A message woven into Seniang
For a while there, I have resigned myself to the fact that the pope's visit to the Philippines has been successfully hijacked from its original intent and that all the bitching in the world is not going to alter that fact. And then Seniang happened, and with it the kind of destruction nobody had a mind to associate with such an unheralded storm -- you know, the kind that grabs you by the collar to gain attention.
I think Seniang happened for a purpose. That it brought the most destruction to places that had previously been destroyed by Yolanda had a meaning that should be hard to miss, that is if one is willing to pay attention. I think Seniang has something to do with the coming of the pope. I think Seniang was the means to remind the pope that "hey, pope, you were supposed to come for the Yolanda victims, so here they are again, just in case you have been distracted from your mission."
When the Vatican first announced that the pope was coming, all that the announcement said was that he would be coming to be with the victims of Yolanda, the most powerful typhoon on record to have ever hit land. There was no word at all of any of the many activities that now jostle for his limited time in the Philippines. Since the pope would be in the neighborhood, he might just as well drop in on the victims of Yolanda in the only predominantly Catholic nation in these parts.
But a lot has changed and changed drastically since then. From what was to be a humble, quiet and deeply touching moment with Yolanda victims as originally planned, the visit has metamorphosed into a grand fiesta, complete with even a supposed sampling of Cebu's Sinulog, making me wonder how the pope can flit from crying with Yolanda's widows and orphans to getting rocked to the beat of festival drums.
Of course it is not everyday that the pope can come for a visit. And I understand that a lot may have to be squeezed into what limited time he has. What I do not understand is why the Philippine organizers, no doubt based in the capital and occupying the highest echelons of religious and political power, would have the pope all to themselves at the expense of more meaningful and relevant visits to other places.
Why, even the pope's visit to Leyte, which bore the brunt of Yolanda's wrath, has been reduced to a mere few hours, making me suspect that had not a visit to Yolanda's victims been the original intention of the papal visit, Philippine organizers would have dropped Leyte altogether from the pope's itinerary. Call me a sour grape or anything but I cannot understand why the pope would even be in the Mall of Asia and not even step for one second on Cebuano soil.
I may be biased for Cebu because I am a Cebuano. By my bias is justifiable and rooted in unassailable fact. Cebu is the birthplace of Christianity in the Philippines. It was from Cebu that Christianity radiated outward in this part of Asia. It was from Cebu that a young lad named Pedro Calungsod would venture out into the vast remoteness of the Pacific and there, on some hostile island, gave up his life to become a martyr for the faith and was eventually rewarded with sainthood.
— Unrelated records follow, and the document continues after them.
[MACE-MPA-0 (machine-learned potential)] tetragonal TiV (P4/nmm): G_VRH = 16.59 GPa, Young's modulus E in the Hill approximation = 47.28 GPa, C11 = 150.5 GPa, C12 = 68.96 GPa, C13 = 80.92 GPa, C33 = 191.7 GPa
[r2SCAN] monoclinic Cu3Ag3Sn2Sb2 (Pm): G_VRH = 18.66 GPa, Young's modulus E in the Hill approximation = 51.92 GPa, largest normal-mode wavenumber at the simulation cell's Brillouin-zone center = 180.3 cm^-1, Poisson's ratio (Voigt–Reuss–Hill average) = 0.391, polycrystalline longitudinal sound velocity = 3.510 km/s, polycrystalline transverse sound velocity = 1.486 km/s
[PET-MAD-S 1.6 (machine-learned potential)] monoclinic Ta3NbN5 (Cm): G_VRH = 127.4 GPa, Young's modulus E in the Hill approximation = 329.4 GPa, largest normal-mode wavenumber at the simulation cell's Brillouin-zone center = 638.8 cm^-1, energy of mixing ΔE_mix (reference states: Ta4N5 and Nb4N5, both in space group I4/m) = -11.04 meV/atom, Poisson's ratio (Voigt–Reuss–Hill average) = 0.293, polycrystalline longitudinal sound velocity = 6.128 km/s
[PBEsol] monoclinic Mg5VO6 (C2/m): G_VRH = 118.8 GPa, Young's modulus E in the Hill approximation = 287.4 GPa, maximum atom-resolved spin moment = 2.287 μ_B, Poisson's ratio (Voigt–Reuss–Hill average) = 0.209, polycrystalline longitudinal sound velocity = 9.053 km/s, polycrystalline transverse sound velocity = 5.489 km/s
[PET-OMAD-S (machine-learned potential)] monoclinic Y3Sc3C2 (C2): G_VRH = 34.70 GPa, Young's modulus E in the Hill approximation = 87.14 GPa, largest normal-mode wavenumber at the simulation cell's Brillouin-zone center = 501.1 cm^-1, energy of mixing ΔE_mix (reference states: Y3C and Sc3C, both in space group Immm) = 32.12 meV/atom, Poisson's ratio (Voigt–Reuss–Hill average) = 0.256, polycrystalline longitudinal sound velocity = 5.084 km/s
[PET-OMat-S (machine-learned potential)] triclinic Ag4Zn4Al3GaTe12 (P1): G_VRH = 16.96 GPa, Young's modulus E in the Hill approximation = 44.75 GPa, largest normal-mode wavenumber at the simulation cell's Brillouin-zone center = 317.4 cm^-1, energy of mixing ΔE_mix (reference states: AgZnGaTe3 and AgZnAlTe3, both in space group Cm) = -0.040 meV/atom, Poisson's ratio (Voigt–Reuss–Hill average) = 0.319, polycrystalline longitudinal sound velocity = 3.469 km/s
[SevenNet-0 (machine-learned potential)] orthorhombic Ga5PAs3Sb (Imm2): G_VRH = 23.64 GPa, Young's modulus E in the Hill approximation = 62.24 GPa, Poisson's ratio (Voigt–Reuss–Hill average) = 0.317, Vickers hardness H_V from an empirical formula = 3.569 GPa, polycrystalline longitudinal sound velocity = 4.201 km/s, polycrystalline transverse sound velocity = 2.176 km/s
[MACE-MPA-0 (machine-learned potential)] La3MnInS7 (P63) (remark: not the ground state): G_VRH = 23.53 GPa, Young's modulus E in the Hill approximation = 60.46 GPa, C11 = 79.83 GPa, C12 = 23.95 GPa, C13 = 37.86 GPa, C33 = 62.95 GPa
[PET-OMAD-S (machine-learned potential)] monoclinic KNa2H3Cl6 (C2/m): G_VRH = 3.58 GPa, Young's modulus E in the Hill approximation = 9.91 GPa, largest normal-mode wavenumber at the simulation cell's Brillouin-zone center = 1148 cm^-1, energy of mixing ΔE_mix (reference states: KHCl2 and NaHCl2, both in space group R-3m) = 2.245 meV/atom, Poisson's ratio (Voigt–Reuss–Hill average) = 0.384, polycrystalline longitudinal sound velocity = 3.396 km/s
[PET-OMat-S (machine-learned potential)] Ag2Ga4As2Se3S (C2): G_VRH = 23.20 GPa, Young's modulus E in the Hill approximation = 60.82 GPa, largest normal-mode wavenumber at the simulation cell's Brillouin-zone center = 289.0 cm^-1, energy of mixing ΔE_mix (reference states: AgGa2AsSe2 and AgGa2AsS2, both in space group I-4m2) = -0.033 meV/atom, Poisson's ratio (Voigt–Reuss–Hill average) = 0.311, polycrystalline longitudinal sound velocity = 4.054 km/s
[PBEsol] TaNbP2 (C2): G_VRH = 121.3 GPa, Young's modulus E in the Hill approximation = 305.2 GPa, Poisson's ratio (Voigt–Reuss–Hill average) = 0.258
[rigid-ion Morse (force field)] monoclinic Ca3MgTi4O12 (Pm): G_VRH = 100.4 GPa, Young's modulus E in the Hill approximation = 254.4 GPa, largest normal-mode wavenumber at the simulation cell's Brillouin-zone center = 856.7 cm^-1, Poisson's ratio (Voigt–Reuss–Hill average) = 0.267, polycrystalline longitudinal sound velocity = 8.901 km/s, polycrystalline transverse sound velocity = 5.019 km/s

At the time the pope will be in the Philippines, Cebu will be celebrating the feast day of the Santo Niño, whose sacred image symbolizes the very foundation of Christianity in the Philippines. How can the Philippine organizers of the pope's visit completely ignore this fact and instead have activities of far lesser importance and significance, such as an exclusive huddle with a few selected and privileged priests and that Mall of Asia event for selected families?
Even worse than the snub is the fact that organizers actually think they can appease Cebuanos by having a Cebu contingent perform a special Sinulog for the pope in Manila. In so doing, the organizers not only succeeded in betraying their lack of sensitivity, they also exposed their ignorance of historical and contemporary fact. The Sinulog is fun and entertainment. It is the "Fiesta Señor" that has religion written all over it. One cannot be substituted or mistaken for the other.
In other words, the Philippine organizers of his visit can cause the Sinulog dance to be performed for the pope a thousand times but that still will not bring him any closer to a clearer appreciation of why the Roman Catholicism that he heads has taken such a strong and intense root in the Philippines. The pope should have come to Cebu if that is the last thing he has to do other than visit Yolanda's still agonizing victims.
What a great betrayal it is for the pope to spend only a few hours with the victims of Yolanda but several days with the sophisticats and metropoles. What a big disappointment it is for the pope to have so little time for the jobless, homeless and hopeless in Yolanda's wake and all of his remaining days in the Philippines in the place of opulence and commerce, where everything is for profit and sale, from souvenirs to privileges.
And how ironic, now that he is here, now that he is so close, for the pope to miss Cebu, the city that is to Philippine Christianity what Mecca is to Islam or Jerusalem is to Judaism. Some are still entertaining the hope that the pope just might spring a surprise. While I do share that hope, it is something I find difficult to believe. There are dynamics in Philippine religion that, as in Philippine politics, are defiant and unyielding even in face of divine reminders like typhoons.